According to a report by ResearchAndMarkets, the global internet of things (IoT) in retail market size is expected to reach USD 94.44 billion by 2025, exhibiting a 21.5% CAGR during the forecast period.
However, despite these projections, one of the biggest challenges retailers face when they plan to embrace IoT devices is fragmentation. There are hundreds of IoT platforms and hundreds of various generations of the same platforms.
“You may find retailers with points of sale or network environments that are 10 to 15 years old. There are thousands of different point of sales systems, thousands of providers,” said Eran Harel, VP Business Development of AppCard. There are many different clouds, APIs and services; none talking to each other. IoT seems more like an obstacle than an opportunity for retailers.
These retailers need help on two different fronts 1) they need a common platform that could be deployed across their business and could talk to different devices and services. 2) They need help making educated decisions by having an RFP kind of a platform that allows them to deploy it in a faster and more economical way.
White said that EdgeX Foundry is quite close to becoming the standard for IoT platforms. “If it’s not a standard, it’s certainly that platform which helps customers bridge the gap between devices, cloud and services,” he said.
“One of the things we hear from retailers is that it is incredibly challenging, especially at the scale of our members, to try to implement different technologies in ways that are going to work, that are going to be cost effective and that are going to enable them to have flexibility in what they do, particularly in store,” said Nicholas Ahrens – Vice President, Innovation – Retail Industry Leaders Association (RILA).
Building a bridge at the edge
LF Edge, the host of EdgeX Foundry project, collaborated with RILA to organize a two-day hackathon for developers to build IoT solutions for the retail-use cases. The goal of the hackathon was to use EdgeX Foundry and other open source projects to solve some of the most pressing retail problems in the most innovative and creative manner.
Building a demonstrable solution within two days is a feat in itself. Companies that applied to participate in the hackathon did do a lot of homework, but organizers threw in a mystery ingredient – an IP camera – which challenged these participants to show how quickly they could improvise which created a level playing field.
“One of the things we wanted to see was how quickly people can take a base project and adapt solutions that are going to work in a real way,” said White.
Ahrens was pleased to see exactly that. “Interoperability across different devices, different manufacturers, so that companies are able to actually deploy a number of different technologies and number of different, different IoT solutions at scale,” he said.
Scott Gregory, Retail Solutions Mobile Engineering, Hewlett-Packard sees the hackathon as an opportunity to “gauge how mature the technology is because in the end, it’s a technology that needs to find a place in production.”
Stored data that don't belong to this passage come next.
Calculated properties

We ran transition-state theory on rev-vdW-DF2//r2SCAN+rVV10 on the reaction RuO4 → RuO3* + O* at a full inhibitor layer of CF3COOH (bound by CF3COOH → C2O2F3* + ½ H2; 5.6 per nm²) on bare TiN(100) (1.78 nm² cell, gas at 10 Pa) (remark: not checked against measurements; from a constrained structure, not a true saddle; its electronic state is in doubt; other bonds change too; the inhibitors move aside, over an unknown barrier; the product can fall back, so it assumes a further step that takes 1 s; the top may be a constrained point on the way into the layer; with estimated vibrations) and found that its log₁₀ of the net reaction rate per surface site (s⁻¹) at 150 °C, side reactions ignored is -29.1, its log₁₀ of the net reaction rate per surface site (s⁻¹) at 250 °C, side reactions ignored is -23.7 and its log₁₀ of the net reaction rate per surface site (s⁻¹) at 350 °C, side reactions ignored is -21.4.
We ran transition-state theory on rev-vdW-DF2//r2SCAN+rVV10 on the reaction [C4H10O3P]H* + HfCl4 → [C4H10O3P]HfCl3* + HCl at a full inhibitor layer of butylphosphonic acid (bound by BuPO3H2 + OH* → PC4H10O3* + H2O; 3.4 per nm²) on a-TiO2 (4.1 OH/nm²) (10 Pa gas pressure, 1.46 nm² cell) (remark: not checked against measurements; an unconfirmed saddle; one patch of a glass that a learned potential made; with estimated vibrations) and found that its log₁₀ of the net reaction rate per surface site (s⁻¹) at 150 °C, side reactions ignored is 2.8, its log₁₀ of the net reaction rate per surface site (s⁻¹) at 250 °C, side reactions ignored is 3.9 and its log₁₀ of the net reaction rate per surface site (s⁻¹) at 350 °C, side reactions ignored is 3.6.
We ran transition-state theory on HSE06-D3(BJ)//r2SCAN+rVV10 on the reaction O-H* + HfCl4 → O-HfCl3* + HCl at a full inhibitor layer of methanesulfonic acid (bound by MeSO3H + OH* → CH3SO3* + H2O; 4.2 per nm²), less one molecule per cell, on a-HfO2 (6.7 OH/nm²) (10 Pa gas pressure, 1.19 nm² cell) (remark: not checked against measurements; one patch of a glass that a learned potential made; the reference layer relaxed to a lower form; with estimated vibrations) and found that its log₁₀ of the net reaction rate per surface site (s⁻¹) at 150 °C, side reactions ignored is 3.5, its log₁₀ of the net reaction rate per surface site (s⁻¹) at 250 °C, side reactions ignored is 3.9 and its log₁₀ of the net reaction rate per surface site (s⁻¹) at 350 °C, side reactions ignored is 3.5.
When the reaction tBuCOOH → O2CtBu* + H* (by O-H scission; tBuCOOH = pivalic acid) on bare Cu(111) (0.88 nm² cell, gas at 10 Pa) is calculated with transition-state theory on r2SCAN+rVV10 (remark: this method missed its lab check on sticking probabilities; assumes that the H is carried off), the log₁₀ of the net reaction rate per surface site (s⁻¹) at 150 °C, side reactions ignored is 3.8, the log₁₀ of the net reaction rate per surface site (s⁻¹) at 250 °C, side reactions ignored is 3.1, the log₁₀ of the net reaction rate per surface site (s⁻¹) at 350 °C, side reactions ignored is 2.7 and the log₁₀ of the net reaction rate per surface site (s⁻¹) at 450 °C, side reactions ignored is 2.4.
We ran transition-state theory on rev-vdW-DF2//r2SCAN+rVV10 on the reaction MoO2Cl2 → MoOCl2* + O* at a full inhibitor layer of acetylacetone (enol) (bound by Hacac → C5H7O2* + ½ H2; 2.7 per nm²) on clean W(110) (10 Pa gas pressure, 1.48 nm² cell) (remark: not checked against measurements; from a constrained structure, not a true saddle; the rate leaves out the wait in a deeper state, so may be far too fast; the top may be a constrained point on the way into the layer; with estimated vibrations) and found that its log₁₀ of the net reaction rate per surface site (s⁻¹) at 250 °C, side reactions ignored is -1.7, its log₁₀ of the net reaction rate per surface site (s⁻¹) at 400 °C, side reactions ignored is -1.4 and its log₁₀ of the net reaction rate per surface site (s⁻¹) at 550 °C, side reactions ignored is -1.2.
When the reaction Mo(CO)6 → Mo(CO)5* + CO* at a full inhibitor layer of (dimethylamino)trimethylsilane (bound by SiMe3(NMe2) → SiC5H14N* + ½ H2; 2.0 per nm²), less one molecule per cell, on clean Mo(110) (10 Pa gas pressure, 1.54 nm² cell) is calculated with transition-state theory on r2SCAN+rVV10 (remark: not checked against measurements; from a constrained structure, not a true saddle; the product can fall back, so it assumes a further step that takes 1 s; with estimated vibrations), the log₁₀ of the net reaction rate per surface site (s⁻¹) at 150 °C, side reactions ignored is 4.0, the log₁₀ of the net reaction rate per surface site (s⁻¹) at 250 °C, side reactions ignored is 3.8 and the log₁₀ of the net reaction rate per surface site (s⁻¹) at 350 °C, side reactions ignored is 3.5.
When the reaction [C7H17NO2Si]H* + MoO2Cl2 → [C7H17NO2Si]MoO2Cl* + HCl at a full inhibitor layer of (3-aminopropyl)triethoxysilane (bound by APTES + H* → SiC7H18NO2* + C2H6O; 1.4 per nm²), less one molecule per cell, on a-SiO2 (4.1 OH/nm²) (10 Pa gas pressure, 1.45 nm² cell) is calculated with transition-state theory on r2SCAN+rVV10 (remark: not checked against measurements; one patch of a glass that a learned potential made; the slab has a lower form; with estimated vibrations), the log₁₀ of the net reaction rate per surface site (s⁻¹) at 250 °C, side reactions ignored is -1.1, the log₁₀ of the net reaction rate per surface site (s⁻¹) at 400 °C, side reactions ignored is -0.9 and the log₁₀ of the net reaction rate per surface site (s⁻¹) at 550 °C, side reactions ignored is -0.7.
We ran transition-state theory on rev-vdW-DF2//r2SCAN+rVV10 on the reaction Ru(chd)(CO)3 → C9H7O3Ru* + H* (by C-H scission; Ru(chd)(CO)3 = tricarbonyl(1,3-cyclohexadiene)ruthenium) at a full inhibitor layer of ethanol (bound by EtOH → C2H5O* + ½ H2; 5.7 per nm²), less one molecule per cell, on clean Ru(0001) (10 Pa gas pressure, 1.57 nm² cell) (remark: not checked against measurements; an unconfirmed saddle; assumes that the H is carried off; the inhibitors move aside, over an unknown barrier; with estimated vibrations) and found that its log₁₀ of the net reaction rate per surface site (s⁻¹) at 150 °C, side reactions ignored is -9.7, its log₁₀ of the net reaction rate per surface site (s⁻¹) at 250 °C, side reactions ignored is -8.6 and its log₁₀ of the net reaction rate per surface site (s⁻¹) at 350 °C, side reactions ignored is -7.9.
When the reaction BuCCH → C6H9* + H* (by C-H scission; BuCCH = 1-hexyne) on a-Al2O3 (7.2 OH/nm²) (10 Pa gas pressure, 1.11 nm² cell) is calculated with transition-state theory on HSE06-D3(BJ)//r2SCAN+rVV10 (remark: r2SCAN+rVV10 missed its lab check on sticking probabilities; a lower path may exist; includes a surface proton's move; one patch of a glass that a learned potential made; the product can fall back, so it assumes a further step that takes 1 s; the slab has a lower form; with estimated vibrations), the log₁₀ of the net reaction rate per surface site (s⁻¹) at 150 °C, side reactions ignored is -14.0, the log₁₀ of the net reaction rate per surface site (s⁻¹) at 250 °C, side reactions ignored is -14.2, the log₁₀ of the net reaction rate per surface site (s⁻¹) at 350 °C, side reactions ignored is -14.4 and the log₁₀ of the net reaction rate per surface site (s⁻¹) at 450 °C, side reactions ignored is -14.5.
When the reaction Ge2H6 → Ge2H5* + H* (with the H going to the surface's N, opening one of the surface's Si-N bonds) on a-Si3N4 surface bearing 4.3 NH2 groups and 4.3 NH groups per nm² (10 Pa gas pressure, 1.16 nm² cell) is calculated with transition-state theory on optB88-vdW//r2SCAN+rVV10 (remark: r2SCAN+rVV10 missed its lab check on sticking probabilities; its edge-sharing tetrahedra may be unusually reactive; one patch of a glass that a learned potential made; the product can fall back, so it assumes a further step that takes 1 s; the slab has a lower form; with estimated vibrations), the log₁₀ of the net reaction rate per surface site (s⁻¹) at 150 °C, side reactions ignored is -10.1, the log₁₀ of the net reaction rate per surface site (s⁻¹) at 250 °C, side reactions ignored is -10.5, the log₁₀ of the net reaction rate per surface site (s⁻¹) at 350 °C, side reactions ignored is -10.8 and the log₁₀ of the net reaction rate per surface site (s⁻¹) at 450 °C, side reactions ignored is -11.0.
When the reaction Si-H* + MoOCl4 → Si-Cl* + MoHOCl3 on 4H-SiC(0001), with one H on each top Si atom (0.98 nm² cell, gas at 10 Pa) is calculated with transition-state theory on HSE06-D3(BJ)//r2SCAN+rVV10 (remark: r2SCAN+rVV10 missed its lab check on sticking probabilities; an electron probably moves on adsorption; on the hexagonally stacked one of this polytype's two terraces; with estimated vibrations), the log₁₀ of the net reaction rate per surface site (s⁻¹) at 150 °C, side reactions ignored is -14.5, the log₁₀ of the net reaction rate per surface site (s⁻¹) at 250 °C, side reactions ignored is -11.8, the log₁₀ of the net reaction rate per surface site (s⁻¹) at 350 °C, side reactions ignored is -10.0 and the log₁₀ of the net reaction rate per surface site (s⁻¹) at 450 °C, side reactions ignored is -8.6.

Participants saw the hackathon as a much-needed opportunity to employ their skills and creativity into real solutions. “You can read a lot about these technologies on the internet. You can read tutorials but you never get the opportunity to actually sit down and build something addressing a real use-case, this hackathon was a great opportunity to build something real,” said one of the participants, Kevin Midkiff who also works at Intel as a Software Engineer.
Despite the overly competitive nature of the participants, they also worked together in a true open source manner. They learned from each other and shared ideas.
“Open Source is an important part of the future of technology and it will be an important part of retail moving forward,” said Ahrens.